There's all sorts of things that can contribute to the length of development. One of the worst is feature-creep. There were people on the team who said we have to have vehicles in this game, and do this and that … but you have to enforce schedule discipline.
Part of the problem is you're trying to create something fun. How fun is fun enough?
Unfortunately, it falls to me to say we're done and there will be no more additions to the game. It's like killing your children.
The team is so dedicated to quality that it sometimes nearly comes to blows — there's major league competition to do a good job.
What were the technical problems related to trying to integrate both PCs and consoles?
On a very base level of having an Xbox 360 and Windows Vista machines talk to each other, you have to ask: Do you have the guts to try it in the first place? But networking between the two is not the tough thing.
Then what was the hard part?
It's the first cross-platform game. When we were making Shadowrun, Games for Windows Live [Microsoft's brand for PC games] didn't exist yet. Vista didn't exist yet. So we had to guess what it would look like. A lot of it comes down to leaps.
We had to build our own engine because we knew our gameplay would require things that [for example] the Quake 3 engine couldn't do.
Like what?
The portaling system — switching between indoors and outdoors [in the game.] When you're making a game, you decide whether you're going to be indoors or outdoors, and that determines how you make your game. When you're making a hallway shooter with dark, detailed rooms, you make your game one way, or you have vista games in huge outdoor environments and make your game that way.
[Shadowrun requires elements of both types of games and the ability to instantly switch between them since characters can teleport between each of the settings.]
We're dumb enough to do both in one game — that's stupid. You can't load all of that stuff in memory. Instead, you 'portal' it off. In Halo, you can't see from one room into another room — there's [closed] doors between them. In Shadowrun, you can.
What is the key difference between a console game and a PC game?
The Xbox II [Xbox 360] is a little different from a PC. It's got three [computing] cores in it, it's a confined unit, homogeneous. To develop for a product like that is fantastic.
Why?
It makes game development easier. For example, I don't have to know what video card [a user may] have [in his or her computer]. I don't have to scale my artwork. For different video cards, you normally have to create different artwork and levels of detail so PCs can handle the images.
What is the future of video games?
The next thing is indies. A lot of people don't want to work for a major corporation — [Instead] they try to think of new ways of approaching their work. You see parallels in [film directors] Steven Soderbergh and Terry Gilliam.
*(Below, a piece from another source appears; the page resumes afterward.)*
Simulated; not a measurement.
{"material": "YSn₃ on InP(110)", "family": "metallic compounds on III–V and II–VI semiconductors", "design": {"semiconductor": "InP", "face": "(110)", "contact": "YSn3"}, "name": "YSn₃ on InP(110)", "semiconductor": "InP", "semiconductor_face": "(110)", "contact": "YSn3", "contact_structure": "relaxed from COD 4343790", "contact_space_group": "Pm-3m", "spin": "none, so any magnetic order is left out", "terminating_element": null, "segregated_element": null, "method": "Periodic cells of alternating semiconductor and contact, each with two interfaces and its own orientation of the contact, which takes the strain. The learned potential PET-MAD chose each cell's endings and arrangement. Our DFT code then relaxed all but the semiconductor's middle in r²SCAN (PAW, 480 eV). A barrier joins r²SCAN's Fermi level to the bulk's HSE06 band edges through the electrostatic potential in that middle, with spin–orbit coupling in the valence edge. It and the interface energy are means of the cell's two interfaces. The interface energy is against the bulk semiconductor and the strained contact, whose strain energy is the learned potential's, at the chemical potentials given, which are in the middle of any range that is left free, and against the pure element for any added atoms. That with no reservoir has each cell at the potentials that favour it least, of those that the two crystals allow. A relaxation has settled once its forces are under 0.12 eV/Å and the next step promises under 0.03 eV, or once they are under 0.35 eV/Å and two steps have gained under 0.03 eV.", "check_against_measurements": {"summary": "This method failed its comparison with measurements on such contacts. Against 47 published barriers of cleanly laid contacts on III–V crystals, nearly all pure metals and two on an antimony-covered face, it was 0.30 eV off (root mean square), and 0.19 eV too low on average. The difference between two contacts on one crystal was 0.22 eV off, which is worse than the 0.17 eV of predicting none, though the difference between two semiconductors under one metal did beat that. These compounds, the ordered alloys and interface energies are unchecked. So these values are this method's, and aren't known to be a real contact's.", "properties": {}}, "notes": ["with one cell, the barrier is that of the arrangement found, and another search could give a different one", "every interface is clean and at 0 K; the search lets the outer 3 to 4 Å of each crystal mix, which for a reactive metal can take up most or all of the contact, as that may be only 11 Å thick", "the search is short and can miss the lowest arrangement, and the barriers have no image lowering or band bending", "the k-mesh is shifted to leave out the zone's centre, so states at a band's very edge aren't sampled; a negative barrier means that the Fermi level lies in the band, and its size is rough", "VASP supplied the band edges' small steps from the k-mesh to the true extrema, and the spin–orbit shift"], "caution": "Some of these results are doubtful; see the notes after them.", "electron_barrier_eV": 0.3, "hole_barrier_eV": 1.04, "hse06_band_gap_eV": 1.34, "interface_energy_J_per_m2": 0.1, "interface_energy_with_no_reservoir_J_per_m2": 0.61, "values_are": "means over the cells", "cells_without_a_result": 0, "barrier_standard_error_eV": 0.14, "barrier_standard_error_is": "from the 0.14 eV by which such a contact's cells usually scatter", "chemical_potentials_against_the_elements_eV": {"In": -0.38, "P": -0.38, "Y": -1.0, "Sn": -0.33}, "cells": [{"contact_face": "(110)", "contact_strains_percent": [2.6, 2.6], "area_angstrom2": 98.6, "formula": "In48P52Sn37Y17", "electron_barrier_eV": 0.3, "hole_barrier_eV": 1.04, "interface_energy_J_per_m2": 0.1, "rough_electron_barriers_at_the_semiconductors_upper_and_lower_faces_from_the_field_in_its_middle_eV": [0.38, 0.22], "k_mesh": [4, 2, 1], "largest_force_eV_per_angstrom": 0.076, "relaxation_settled": true, "thickest_mixed_layer_angstrom": 1.2, "contact_atoms": 54, "contact_atoms_over_3.6_angstrom_from_the_semiconductors": 35, "structure_from_the_learned_potential": {"lattice_angstrom": [[8.349, 0.0, 0.0], [0.0, 11.807, 0.0], [-0.249, -0.647, 41.383]], "species": ["Sn", "Sn", "Y", "Y", "Sn", "Y", "Sn", "Sn", "Sn", "Sn", "Sn", "Sn", "Y", "Y", "Sn", "Sn", "Y", "Y", "P", "Sn", "P", "P", "P", "In", "In", "P", "P", "P", "In", "P", "In", "In", "P", "In", "P", "In", "In", "P", "In", "P", "In", "In", "In", "In", "P", "P", "P", "P", "In", "In", "In", "In", "P", "P", "P", "P", "In", "In", "In", "In", "P", "P", "P", "P", "In", "In", "In", "In", "P", "P", "P", "P", "In", "In", "In", "In", "P", "P", "P", "P", "In", "In", "In", "In", "P", "P", "P", "P", "P", "P", "In", "In", "In", "P", "In", "P", "In", "P", "In", "In", "P", "P", "P", "In", "P", "P", "In", "In", "In", "In", "P", "P", "In", "P", "P", "Y", "P", "In", "P", "Y", "In", "Sn", "Y", "Y", "Sn", "Sn", "Sn", "Sn", "Sn", "Sn", "Y", "Y", "Y", "Sn", "Sn", "Sn", "Sn", "Sn", "Sn", "Sn", "Sn", "Sn", "Sn", "Sn", "Sn", "Y", "Y", "Y", "Sn", "Sn", "Sn", "Sn", "Sn", "Sn"], "cartesian_positions_angstrom": [[3.011, 3.187, -16.688], [0.104, 7.167, -16.524], [5.7, 5.488, -16.54], [2.753, 9.046, -16.431], [5.507, 11.014, -15.916], [8.229, 0.964, -16.346], [2.745, 0.295, -14.951], [2.894, 6.216, -14.897], [0.284, 4.007, -14.924], [5.503, 8.348, -14.289], [0.08, 10.179, -14.307], [6.008, 1.886, -14.084], [3.162, 3.291, -13.669], [8.36, 7.024, -13.402], [5.957, 4.797, -13.501], [2.725, 9.138, -13.064], [4.178, 11.721, -11.99], [8.28, 3.344, -11.857], [6.196, 7.673, -11.728], [0.323, 11.567, -11.644], [1.999, 7.255, -11.437], [2.15, 1.733, -11.516], [6.545, 1.281, -11.46], [4.248, 5.986, -11.446], [6.222, 8.972, -9.513], [4.117, 10.423, -9.52], [8.33, 4.5, -9.445], [0.068, 10.342, -9.395], [2.124, 8.804, -9.382], [4.22, 4.44, -9.364], [6.276, 2.928, -9.261], [2.099, 3.024, -9.244], [6.274, 7.456, -7.392], [4.159, 11.736, -7.34], [2.099, 7.354, -7.291], [0.02, 11.81, -7.29], [8.326, 5.936, -7.291], [2.11, 1.455, -7.272], [4.218, 5.935, -7.274], [6.245, 1.409, -7.265], [2.087, 2.952, -5.218], [2.087, 8.855, -5.218], [6.262, 2.952, -5.218], [6.262, 8.855, -5.218], [0.0, 10.331, -5.218], [0.0, 4.428, -5.218], [4.174, 10.331, -5.218], [4.174, 4.428, -5.218], [4.174, 5.904, -3.131], [4.174, 0.0, -3.131], [0.0, 5.904, -3.131], [0.0, 0.0, -3.131], [2.087, 1.476, -3.131], [2.087, 7.38, -3.131], [6.262, 1.476, -3.131], [6.262, 7.38, -3.131], [6.262, 8.855, -1.044], [6.262, 2.952, -1.044], [2.087, 8.855, -1.044], [2.087, 2.952, -1.044], [4.174, 4.428, -1.044], [4.174, 10.331, -1.044], [0.0, 4.428, -1.044], [0.0, 10.331, -1.044], [0.0, 0.0, 1.044], [0.0, 5.904, 1.044], [4.174, 0.0, 1.044], [4.174, 5.904, 1.044], [6.262, 7.38, 1.044], [6.262, 1.476, 1.044], [2.087, 7.38, 1.044], [2.087, 1.476, 1.044], [2.087, 2.952, 3.131], [2.087, 8.855, 3.131], [6.262, 2.952, 3.131], [6.262, 8.855, 3.131], [0.0, 10.331, 3.131], [0.0, 4.428, 3.131], [4.174, 10.331, 3.131], [4.174, 4.428, 3.131], [4.174, 5.904, 5.218], [4.174, 0.0, 5.218], [0.0, 5.904, 5.218], [0.0, 0.0, 5.218], [2.087, 1.476, 5.218], [2.087, 7.38, 5.218], [6.262, 1.476, 5.218], [6.262, 7.38, 5.218], [4.167, 10.317, 7.283], [8.344, 4.389, 7.275], [6.264, 8.874, 7.282], [2.062, 8.873, 7.285], [2.093, 2.933, 7.315], [4.168, 4.428, 7.32], [6.243, 2.93, 7.333], [8.338, 10.363, 7.338], [8.322, 5.919, 9.302], [6.254, 7.386, 9.356], [4.18, 11.741, 9.39], [4.147, 5.937, 9.388], [2.046, 7.4, 9.371], [2.111, 1.43, 9.39], [6.228, 1.456, 9.451], [8.333, 11.807, 9.467], [8.321, 4.27, 11.269], [4.206, 10.274, 11.472], [2.019, 8.946, 11.405], [2.122, 2.893, 11.467], [6.346, 8.844, 11.44], [6.144, 2.942, 11.55], [4.132, 4.493, 11.518], [8.323, 10.468, 11.655], [0.037, 5.434, 13.442], [2.041, 7.373, 13.42], [6.46, 7.331, 13.541], [3.907, 11.713, 13.785], [1.938, 1.811, 13.763], [4.238, 5.959, 13.684], [5.847, 1.899, 13.958], [8.071, 0.28, 13.993], [6.169, 9.637, 15.016], [3.163, 8.918, 15.254], [3.727, 3.151, 15.386], [0.209, 7.468, 15.625], [0.452, 4.235, 16.196], [6.64, 2.289, 16.581], [0.893, 10.406, 16.356], [3.182, 6.008, 16.62], [3.355, 0.194, 16.953], [5.653, 7.733, 17.285], [-0.018, 0.443, 18.756], [2.451, 8.606, 18.644], [5.36, 4.62, 18.628], [5.511, 10.554, 18.504], [2.585, 2.758, 18.29], [-0.095, 6.413, 18.481], [2.869, -0.247, 20.076], [5.43, 7.646, 20.337], [-0.164, 3.524, 19.852], [-0.225, 9.388, 20.342], [2.675, 5.694, 20.045], [5.46, 1.676, 20.168], [-0.058, 0.604, 21.876], [2.632, 8.529, 21.796], [5.439, 4.563, 21.737], [5.426, 10.628, 21.955], [-0.099, 6.279, 21.675], [2.531, 2.785, 21.517], [-0.228, 9.327, 23.418], [2.643, 5.564, 23.283], [5.455, 1.748, 23.385], [5.424, 7.736, 23.526], [-0.146, 3.447, 23.384], [2.586, -0.325, 23.349]]}, "structure_relaxed_in_r2scan": {"lattice_angstrom": [[8.349, 0.0, 0.0], [0.0, 11.807, 0.0], [-0.206, -0.638, 41.364]], "species": ["Sn", "Sn", "Y", "Y", "Sn", "Y", "Sn", "Sn", "Sn", "Sn", "Sn", "Sn", "Y", "Y", "Sn", "Sn", "Y", "Y", "P", "Sn", "P", "P", "P", "In", "In", "P", "P", "P", "In", "P", "In", "In", "P", "In", "P", "In", "In", "P", "In", "P", "In", "In", "In", "In", "P", "P", "P", "P", "In", "In", "In", "In", "P", "P", "P", "P", "In", "In", "In", "In", "P", "P", "P", "P", "In", "In", "In", "In", "P", "P", "P", "P", "In", "In", "In", "In", "P", "P", "P", "P", "In", "In", "In", "In", "P", "P", "P", "P", "P", "P", "In", "In", "In", "P", "In", "P", "In", "P", "In", "In", "P", "P", "P", "In", "P", "P", "In", "In", "In", "In", "P", "P", "In", "P", "P", "Y", "P", "In", "P", "Y", "In", "Sn", "Y", "Y", "Sn", "Sn", "Sn", "Sn", "Sn", "Sn", "Y", "Y", "Y", "Sn", "Sn", "Sn", "Sn", "Sn", "Sn", "Sn", "Sn", "Sn", "Sn", "Sn", "Sn", "Y", "Y", "Y", "Sn", "Sn", "Sn", "Sn", "Sn", "Sn"], "cartesian_positions_angstrom": [[2.99, 3.273, -16.676], [0.167, 7.141, -16.496], [5.731, 5.487, -16.518], [2.813, 9.124, -16.356], [5.477, 11.0, -15.942], [8.179, 0.955, -16.334], [2.721, 0.388, -14.969], [2.953, 6.285, -14.866], [0.334, 4.064, -14.963], [5.539, 8.306, -14.32], [0.044, 10.138, -14.403], [6.048, 1.901, -14.064], [3.212, 3.353, -13.666], [8.346, 7.001, -13.356], [5.985, 4.808, -13.478], [2.744, 9.105, -13.073], [4.175, 11.732, -12.036], [8.279, 3.317, -11.861], [6.149, 7.598, -11.731], [0.322, 11.546, -11.678], [1.97, 7.28, -11.412], [2.152, 1.745, -11.537], [6.543, 1.272, -11.455], [4.164, 5.915, -11.466], [6.219, 8.952, -9.557], [4.116, 10.428, -9.547], [8.328, 4.494, -9.46], [0.063, 10.336, -9.402], [2.125, 8.811, -9.368], [4.202, 4.433, -9.337], [6.262, 2.926, -9.266], [2.09, 3.001, -9.242], [6.275, 7.464, -7.392], [4.163, 11.73, -7.363], [2.1, 7.352, -7.279], [0.014, 11.802, -7.311], [8.322, 5.93, -7.311], [2.105, 1.442, -7.262], [4.226, 5.935, -7.28], [6.245, 1.409, -7.261], [2.087, 2.952, -5.218], [2.087, 8.855, -5.218], [6.262, 2.952, -5.218], [6.262, 8.855, -5.218], [0.0, 10.331, -5.218], [0.0, 4.428, -5.218], [4.174, 10.331, -5.218], [4.174, 4.428, -5.218], [4.174, 5.904, -3.131], [4.174, 0.0, -3.131], [0.0, 5.904, -3.131], [0.0, 0.0, -3.131], [2.087, 1.476, -3.131], [2.087, 7.38, -3.131], [6.262, 1.476, -3.131], [6.262, 7.38, -3.131], [6.262, 8.855, -1.044], [6.262, 2.952, -1.044], [2.087, 8.855, -1.044], [2.087, 2.952, -1.044], [4.174, 4.428, -1.044], [4.174, 10.331, -1.044], [0.0, 4.428, -1.044], [0.0, 10.331, -1.044], [0.0, 0.0, 1.044], [0.0, 5.904, 1.044], [4.174, 0.0, 1.044], [4.174, 5.904, 1.044], [6.262, 7.38, 1.044], [6.262, 1.476, 1.044], [2.087, 7.38, 1.044], [2.087, 1.476, 1.044], [2.087, 2.952, 3.131], [2.087, 8.855, 3.131], [6.262, 2.952, 3.131], [6.262, 8.855, 3.131], [0.0, 10.331, 3.131], [0.0, 4.428, 3.131], [4.174, 10.331, 3.131], [4.174, 4.428, 3.131], [4.174, 5.904, 5.218], [4.174, 0.0, 5.218], [0.0, 5.904, 5.218], [0.0, 0.0, 5.218], [2.087, 1.476, 5.218], [2.087, 7.38, 5.218], [6.262, 1.476, 5.218], [6.262, 7.38, 5.218], [4.167, 10.314, 7.28], [8.342, 4.395, 7.275], [6.266, 8.87, 7.29], [2.062, 8.869, 7.295], [2.093, 2.936, 7.318], [4.164, 4.436, 7.316], [6.24, 2.937, 7.335], [8.336, 10.362, 7.335], [8.325, 5.918, 9.315], [6.254, 7.385, 9.359], [4.182, 11.738, 9.394], [4.142, 5.944, 9.395], [2.039, 7.409, 9.384], [2.109, 1.422, 9.379], [6.226, 1.461, 9.441], [8.33, 11.806, 9.476], [8.34, 4.261, 11.264], [4.195, 10.275, 11.477], [2.001, 8.957, 11.436], [2.144, 2.88, 11.465], [6.343, 8.847, 11.451], [6.153, 2.953, 11.538], [4.136, 4.499, 11.498], [8.303, 10.492, 11.671], [0.047, 5.43, 13.434], [2.078, 7.39, 13.453], [6.473, 7.323, 13.536], [4.011, 11.717, 13.794], [2.004, 1.761, 13.74], [4.253, 5.934, 13.697], [5.914, 1.902, 13.948], [8.125, 0.264, 14.055], [6.174, 9.613, 15.04], [3.096, 8.972, 15.322], [3.742, 3.155, 15.38], [0.234, 7.417, 15.633], [0.534, 4.158, 16.179], [6.639, 2.321, 16.566], [0.718, 10.32, 16.51], [3.166, 5.998, 16.667], [3.224, 0.164, 16.934], [5.673, 7.68, 17.264], [-0.004, 0.577, 18.741], [2.467, 8.597, 18.695], [5.346, 4.647, 18.612], [5.513, 10.525, 18.508], [2.654, 2.753, 18.32], [-0.034, 6.349, 18.444], [2.885, -0.213, 20.039], [5.432, 7.678, 20.338], [-0.17, 3.599, 19.895], [-0.232, 9.47, 20.31], [2.674, 5.672, 20.066], [5.454, 1.654, 20.199], [-0.116, 0.621, 21.871], [2.6, 8.525, 21.832], [5.465, 4.531, 21.719], [5.357, 10.59, 21.995], [-0.159, 6.351, 21.685], [2.566, 2.791, 21.54], [-0.19, 9.356, 23.386], [2.668, 5.627, 23.278], [5.437, 1.748, 23.384], [5.443, 7.698, 23.47], [-0.14, 3.443, 23.337], [2.558, -0.265, 23.373]]}}], "notes_on_the_results": {"notes": ["in cell 1 the two interfaces together are rich in the semiconductor's anions, as the search could choose among a face's endings and add atoms; a real contact with fewer to draw on could have another barrier", "the search could add or remove atoms at the chemical potentials given, as if from a reservoir, and the interface energy includes what that gained; had the two crystals been their only source, with pure elements left over, the same cells would give 0.61 J/m², or less if those elements reacted in turn"]}, "run_times": ["structure search with the learned potential PET-MAD (154 atoms): 986 s on 16 vCPUs (AMD EPYC).", "r²SCAN relaxation in our DFT code (154 atoms): 161 s on 16 vCPUs (AMD EPYC).", "r²SCAN single point in our DFT code (154 atoms): 642 s on 16 vCPUs (AMD EPYC)."]}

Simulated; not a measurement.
{"material": "amorphous Al₀.₆Ta₀.₄O₁.₁₆N₀.₅ on Si", "family": "amorphous insulators on silicon, germanium and other cubic channels", "design": {"channel": "Si", "host": "Al", "guest": "Ta", "share": 0.4, "nitrogen": 0.3}, "what": "one periodic stack of amorphous Al₀.₆Ta₀.₄O₁.₁₆N₀.₅ and Si(001), with two interfaces", "formula": "Al29Ta19N28O65Si88", "method": "A stack is periodic, with two abrupt interfaces on Si(001), and has no native oxide, interlayer, hydrogen or fixed charge. The insulator has just enough extra anions to take the electrons of the faces' cut bonds. The insulator was melted and quenched between the faces by the learned potential PET-MAD, with every mass set to 25 u, under restraints that keep the channel whole, its back bonds free of anions, the anions apart and the film unpolarised. Then r²SCAN relaxed it for up to about eight steps at one k-point, with the channel's inner planes held, and lined up the two sides by the potentials at their atoms. The insulator's edges are medians over 6 cells of the glass alone, which PET-MAD quenched and r²SCAN relaxed. They are from PBE0 with 1/ε∞ of exact exchange, in one snapshot of PET-MAD's zero-point and 300 K vibrations. The channel's edges are HSE06's at r²SCAN's lattice, with the valence edge raised as spin–orbit coupling raises r²SCAN's. The code is our DFT code, but for the channel's lattice and spin–orbit shift and the glass's ε∞, which are VASP's.", "check_against_measurements": {"summary": "This method failed its check, against internal photoemission from one group on 12 channels and photoemission from seven groups on silicon. Between channels, a change in the insulator's conduction edge over the channel's valence edge was 0.68 eV off (root mean square), where 0.5 was allowed and predicting no change gives 0.70. A change of insulator was 0.69 eV off for electrons, against 0.64, and 0.87 for holes, against 0.92. Without silica, both were about twice as far off as predicting no change. Against internal photoemission, the conduction edges of insulators other than silica lay 0.5 eV too low on silicon, on average, and 0.5 eV too high on germanium. Barriers for holes were 0.7 eV too high on average, and Al₂O₃'s and HfO₂'s on silicon 0.9 to 2.3 eV too high. Nine of the alloy channels weren't compared, SiGe among them. The channel's gap, which the barrier for electrons subtracts, is unchecked, as are the density, the permittivity and the bonds.", "properties": {}}, "caveats": ["The potential feels no long-range field, and it sets where the ions near the interface end up, and so the interface's dipole. Melting eight pairs again in r²SCAN moved their mean barriers by up to 0.7 eV, and the standard errors leave that out.", "A stack has a gap if r²SCAN gives it over 0.3 eV at its one k-point. The others are averaged in, and the mean is unsound if they are the majority.", "By our own rule, a cell is partly crystallised if its cations' strongest Bragg peak is over half a perfect crystal's. Glassy ones have 0.15 to 0.4 of it, and some lie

Game developers can use [software] tool packages that are easy to use, keeping costs down by making smaller, more accessible games. I see independence being the way.
I think we're training people for this right now by letting them make user-generated content. You customize your cellphone to be a different colour, the next level up is blogs, sites like MySpace, and games. You already see it in games like World of Warcraft where you can customize your character.